This thing we call Yoga is a practice, a way of life.

Although it may seem like a linear path forward, it is at the same time a continual circling back and returning home to who we are deep within: our truth and our union with all there is. Our practice, whether it be the physical asana or otherwise, is meant to put us up against our greatest challenges. Doubt. Fear. Insecurity. Boredom. Anger. Sadness. Frustration….to name a few.

In a recent weekend of teacher training, we contemplated the sentiment that “It’s the work you do in the dark that keeps you in the light.” We talk about the Dark and the Light all the time, but suddenly this idea was re-illuminated, another layer revealed as we circled back around.

Some days we just don’t feel like practicing. I can list 100 reasons why just today I haven’t yet sat quietly in meditation for my 11 minutes – one of them being I’m writing this blog instead. Sometimes, this resistance to practice is because we don’t want to be alone and quiet with ourselves, for fear of what we will find there. So each day brings a choice; an opportunity to commit to our practices regardless of the reasons we don’t want to or think we can’t. And let me be clear – sometimes the right and most beautiful choice is to skip your formal practice and to watch Netflix and pet your cat instead. And then to hold yourself in compassion and trust that you know exactly what you need.

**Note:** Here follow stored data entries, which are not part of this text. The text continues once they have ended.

First-principles data

Ta₂Ga (No. 140), (321)-oriented surface by DFT (r2SCAN) -> surface energy 2.77 J/m2
AgGaSeS (No. 9), (201̄)-oriented surface by DFT (r2SCAN) -> surface energy 0.40 J/m2
Lu₂ZrO₅ (No. 15), (112̄)-oriented surface by DFT (r2SCAN) -> surface energy 1.23 J/m2
FeCo₃Al₂ (No. 164), (112̄0)-oriented surface by r2SCAN+rVV10 -> surface energy 2.72 J/m2
CoGeS (P21/c), (001) surface, no spin by DFT (r2SCAN) -> surface energy 1.07 J/m2
Ti₄InC₂ (No. 63), (130)-oriented surface by DFT (r2SCAN) -> surface energy 1.75 J/m2
Ba₄Ag₃Mn₂O₄S₄ (No. 72), (012)-oriented surface by DFT (r2SCAN) -> surface energy 0.64 J/m2
ScHf3 (P63/mmc), (10-12) surface by DFT (r2SCAN) -> surface energy 1.98 J/m2
Ta2Au (P42/mnm), (001) surface by DFT (r2SCAN) -> surface energy 2.44 J/m2
ThIr₂Si₂ (No. 129), (103)-oriented surface by DFT (r2SCAN) -> surface energy 1.80 J/m2
CaAg₂Te₂ (No. 164), (101̄1)-oriented surface by DFT (r2SCAN) -> surface energy 0.23 J/m2
In2TeS (P3m1), (0001) surface by r2SCAN+rVV10 -> surface energy 0.07 J/m2
Y2InGa2 (P4/mbm), (110) surface by DFT (r2SCAN) -> surface energy 1.24 J/m2
Sr₃Ni₄In₄ (No. 217), (310)-oriented surface, no spin by DFT (r2SCAN) -> surface energy 0.95 J/m2
Ti₃CSe (No. 63), (010)-oriented surface by DFT (r2SCAN) -> surface energy 0.98 J/m2
chromium tantalate (CrTaO₄) (No. 109), (100)-oriented surface by DFT (r2SCAN) -> surface energy 1.15 J/m2
MgCd4Se5 (P3m1), (11-21) surface by DFT (r2SCAN) -> surface energy 0.42 J/m2
ZrTi2Ni (Cmcm), (112) surface, no spin by DFT (r2SCAN) -> surface energy 2.12 J/m2
Zr10In3Sb3 (P-62m), (11-22) surface by DFT (r2SCAN) -> surface energy 1.53 J/m2
La₃ZnSi₃ (No. 63), (011)-oriented surface by DFT (r2SCAN) -> surface energy 0.89 J/m2
RbAlP (No. 194), (0001)-oriented surface by DFT (r2SCAN) -> surface energy 0.17 J/m2
Lu3Al (P63/mmc), (30-31) surface by DFT (r2SCAN) -> surface energy 1.24 J/m2
LaAuCd (No. 189), (202̄1)-oriented surface by DFT (r2SCAN) -> surface energy 0.95 J/m2
CdGaSbTe (No. 29), (010)-oriented surface by r2SCAN+rVV10 -> surface energy 0.34 J/m2
V₅GaC₂ (No. 71), (121)-oriented surface by r2SCAN+rVV10 -> surface energy 2.96 J/m2
keutschite (AgCu₂AsS₄), (001)-oriented surface by DFT (r2SCAN) (remark: may be polar) -> surface energy 0.57 J/m2
HgZn₂Te₃ (No. 9), (221̄)-oriented surface by DFT (r2SCAN) -> surface energy 0.33 J/m2
BiAsO4 (P21/c), (001) surface by DFT (r2SCAN) -> surface energy 0.46 J/m2
CaCu₂O₄ (No. 88), (211)-oriented surface by r2SCAN+U (remark: may be polar) -> surface energy 1.40 J/m2
In₂Te₂S (No. 44), (100)-oriented surface by DFT (r2SCAN) -> surface energy 0.33 J/m2
La₂ReO₅ (No. 87), (121)-oriented surface by DFT (r2SCAN) -> surface energy 1.03 J/m2
Ca6ZrS8 (Fm-3m), (100) surface by DFT (r2SCAN) -> surface energy 0.51 J/m2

But some days, we’ll choose to sit on the cushion, to unroll the mat, or to drive ourselves to a class anyway. Something inside us will propel us to move through and choose to look these feelings in the face. And that requires incredible courage and discipline – known as Tapas in the Yogic tradition – the fire and drive in the belly that keeps us returning to our practice time and time again, even when we don’t want to. This Tapas is there for us within us, we just need to tap into to. The Sanskrit verb tap means to burn. (I wrote “tap into it” before noticing the connection. Coincidence? I think not.) Tapas burns through.

The resistances we face surrounding and during our practice may never dissolve away, but what we can do is learn to dance with them. To trust that we know when to look at them from across the room, when to lovingly hold their hand, and when to rock them in a firey tango until they’re on the ground panting and you’ve forgotten they were even there.

Our own personal experiences and relationships to darkness are our greatest teachers. Our gurus.

Without the darkness there would be no light.

The syllable gu means darkness, the syllable ru, he who dispels them, Because of the power to dispel darkness, the guru is thus named. — Advayataraka Upanishad, Verse 16[22][23]

Mantra: Ong Namo Guru Dev Namo I bow to the subtle divine wisdom, I bow to the divine teacher within.